Most Germans might see climate change as a threat - but that doesn't mean they're willing to change their behaviour, according to a recent YouGov survey.
87 per cent of Germans see climate change as a threat to humans and nature, according to an online survey by research institute YouGov this week.
But should oil and coal prices be raised to pay for the damage caused by climate change?
Of the 2,048 Germans surveyed, less than half were in favour of this idea.
Older generations leading the way?
Just 39 percent of Germans make an effort to save electricity, the survey found - while just 22 percent of respondents said they have reduced their car travel to lessen their impact on the climate.
Interestingly, older generations seem to be leading the way in energy-saving behaviours.
43 percent of over-55s said they purposefully saved electricity, compared with 35 percent of 25-34 year olds - and 26 percent of over-55s are reducing their car travel compared to just 18 per cent of 25-34 year olds.

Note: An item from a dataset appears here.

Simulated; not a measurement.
{"formula": "K3AgZn2F9", "space_group": "P-3m1", "property": "electric field gradients and quadrupole couplings", "method": {"name": "r²SCAN", "program": "dft", "known_error": "In our tests on 74 crystals, none a known magnet or with a U, 83 quadrupole couplings lay typically 10% from the measured ones, but small ones can be far off, and in four salts with nearly degenerate d orbitals Fe's Mössbauer splittings were mostly 1.6 to 3 times too large."}, "notes": ["The gradients are for atoms at rest. Vzz is the tensor's principal value of largest size. A coupling is the size of eQVzz/h, for the isotope's tabulated quadrupole moment Q (Stone, IAEA, INDC(NDS)-0833, 2021). A site's number counts its element's sites in the structure's order.", "The gradients are those of the magnetic state, whose order, uneven filling of the orbitals or slight distortion can give a site a gradient or an asymmetry that the structure's symmetry forbids. Where it makes a site's atoms differ, the largest is given. An NQR line leaves out the hyperfine field of that order, which would split it.", "The remaining notes are on the crystal's structure and ground state.", "Without a U, r²SCAN can turn an insulating oxide or halide with moments into a metal.", "r²SCAN can give a metal moments that are too large, or that the real one lacks, and can choose the wrong order."], "caution": "The crystal's structure or ground state is in some doubt; see the notes after the results.", "values": {"sites": {"K1": {"Vzz_1e21_V_per_m2": 0.07, "asymmetry": 0.0, "isotope": "39K", "quadrupole_coupling_size_MHz": 0.109, "highest_NQR_line_MHz": 0.055}, "K2": {"Vzz_1e21_V_per_m2": 0.06, "asymmetry": 0.0, "isotope": "39K", "quadrupole_coupling_size_MHz": 0.081, "highest_NQR_line_MHz": 0.04}, "Ag": {"Vzz_1e21_V_per_m2": -0.46, "asymmetry": 0.0}, "Zn": {"Vzz_1e21_V_per_m2": 0.06, "asymmetry": 0.0, "Vzz_axis": "along c", "isotope": "67Zn", "quadrupole_coupling_size_MHz": 0.183, "highest_NQR_line_MHz": 0.055}, "F1": {"Vzz_1e21_V_per_m2": 9.75, "asymmetry": 0.0}, "F2": {"Vzz_1e21_V_per_m2": 11.3, "asymmetry": 0.01}}}, "structure": {"cell": {"a": 5.842, "c": 7.205}, "sites": [["K", "1a", 0, 0, 0], ["K", "2d", "1/3", "2/3", 0.3355], ["Ag", "1b", 0, 0, 0.5], ["Zn", "2d", "1/3", "2/3", 0.8446], ["F", "3e", 0.5, 0, 0], ["F", "6i", 0.1748, 0.8252, 0.6807]], "relaxed_in": "r²SCAN", "starting_structure": "a calculated one from the Alexandria database"}, "ground_state": {"method": "r²SCAN", "program": "dft", "energy_above_hull_meV_per_atom": 24, "magnetic_order": "ferromagnetic", "kind_of_order_is_decided_in_this_method": false}, "notes_on_the_results": {"notes": ["At K1, K2, Ag, F1 and F2, a coarser mesh of k-points may change the gradient by up to a quarter, or by 0.04 × 10²¹ V/m² where it is small.", "The remaining notes are on the crystal's structure and ground state.", "The magnetic order is undecided, since the lowest states are too close to rank with confidence.", "The Ag ions lie on a symmetry axis and, by a rough count from the net moment, may have their d level partly filled. Uniform strains that split it led to no clearly lower state, but no run started from a Jahn–Teller distortion that alternates from ion to ion. So r²SCAN could have missed a gap that needs such a distortion, or an order of the orbitals or charges.", "The ground state's Fermi level lies about 0.3 eV below a gap of about 3.4 eV, with 1 hole between them for every 15 atoms."]}, "run_times": {"this_property": ["r²SCAN single point with electric field gradients, 2 runs (15 atoms, spin-polarised): 41 s (525 k-points) and 67 s (972 k-points) on 16 vCPUs (Intel Xeon)."]}}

But when it came to raising coal and gas prices, the younger generation seemed more open to change,
Just 44 percent of 25-34 year olds spoke against raising prices, while 59 percent of over-55s rejected the idea.
Green voters choose "green" energy
Can we still halt climate change, and all its damaging effects?
Of the Germans who responded to the survey, it was a roughly even show of sceptics and optimists.
39 percent felt there was nothing to be done, while 37 percent were optimistic about our chances of halting climate change.
But despite this, only one in five German households uses energy from a "green" energy provider, the survey found.
There was a small east-west divide in the figures – with 21 percent of West Germans and 16 percent of East Germany using "green" providers.
But political allegiance also seemed to make a big difference: while 37 percent of Green Party voters use "green" energy, only 21 percent of CDU/CSU voters do the same, according to the survey.